Published online by Cambridge University Press: 05 June 2012
Dalit Theology Dalits (literally meaning ‘broken’ or ‘crushed ones’) refer to the 180 to 200 million outcaste people in India. Cast out of human society and yet appropriated as slaves of the dominant Hindu caste communities, they were traditionally treated as untouchable and unapproachable because of their polluted status in the eyes of the Hindu caste communities. Even though the practice of untouchability was outlawed and a provision of reservation (affirmative action) was introduced through the Indian Constitution in 1950, Dalits continue to suffer under the cumulative effects of colossal economic marginalization and multi-layered social oppression brought on by the three millennia-old hierarchical, discriminatory, and comprehensive caste system.

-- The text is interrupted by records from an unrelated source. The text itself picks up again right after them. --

First-principles data

Task: estimate the DD-r2SCANH result for BaSr$_2$ZnSi$_2$O$_8$ (#164).
Answer: calculated E$_g$ (direct) 8.221 eV

Q: What does r²SCAN give for CaCu2GaAl (I-4m2)?
A: The ΔE$_f$ is -0.30 eV/atom.

Task: estimate the r²SCAN result for BNbO$_4$ (#216) (remark: without LO-TO splitting).
Answer: highest phonon wavenumber at q = 0 (without LO–TO splitting) 1134 cm-1

Q: What does HSE give for cubic indium manganese cadmium fluoride In2MnCdF6 (Fm-3m, cubic) (on the lattice of In2MnZnF6)?
A: The maximum spin magnetic moment on a single atom is 4.380 Bohr magnetons.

Calculated properties

crystal & symmetry & theory & mean plasma frequency [eV] \\
\hline
Zr3Au2Al & Fd-3m & r²SCAN, from the Fermi surface & 1.84 \\
C2 N3 Ti8 & C2/m, #12 & r²SCAN, from the Fermi surface & 2.87 \\
Bi2 Hg1 & P-3m1, #164 & r²SCAN, from the Fermi surface & 3.71 \\
Ba2 Bi3 In2 & C2/m, #12 & r²SCAN, from the Fermi surface & 1.69 \\
L12 AgAu3 & - & r²SCAN, from the Fermi surface & 8.53 \\
L12 niobium trialuminide & - & r²SCAN, from the Fermi surface & 5.74 \\
CaHf4Se8 & R-3m & r²SCAN, from the Fermi surface & 3.09 \\
BaSrGa4 & P6/mmm & r²SCAN, from the Fermi surface & 3.31 \\
Pt1 Sr1 Zn1 & Pnma, #62 & r²SCAN, from the Fermi surface & 4.12 \\
Ba1 K3 Nb4 O12 & Im-3m, #229 & r²SCAN, from the Fermi surface & 2.87 \\
Ru4 Si1 Ti3 & R-3m, #166 & r²SCAN, from the Fermi surface & 0.62 \\
Al3 Au1 Ta2 & P6_3/mmc, #194 & PBEsol, from the Fermi surface & 2.63 \\
BaPt3Si & P4mm & r²SCAN, from the Fermi surface & 3.42 \\
Bi3 Se4 & R-3m, #166 & r²SCAN+rVV10, from the Fermi surface & 3.10 \\
N3 Sc4 Si1 & P6_3/mmc, #194 & r²SCAN, from the Fermi surface & 3.35 \\
Mo2 N1 Zr1 & P4/nmm, #129 & r²SCAN, from the Fermi surface & 4.15 \\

In this historical context Dalit theology emerged in the 1980s as a liberation strand of Indian contextual thinking, reflecting upon the ongoing Christian mission of resisting oppression and advancing freedom, with special reference to the ‘broken people’. Dalit theology developed in dialogue with liberation theology in Latin America and Black theology in the USA. It also reflects a long history of Indian Christian attempts to inculturate the message of Christianity into the social, cultural, and historical contexts of South Asia (Inculturation). These theological currents aided in its oppositional stance towards forms of missionary and western theology that tended to be highly individualistic and calculatingly ahistorical.
Dalit theology correlates the ‘pain-pathos’ of those marginalized by the scars of untouchability with the hope of the Christian Gospel that encompasses and empowers them on a path towards overcoming the spirit of brokenness and celebrating the promise of new life in Jesus Christ.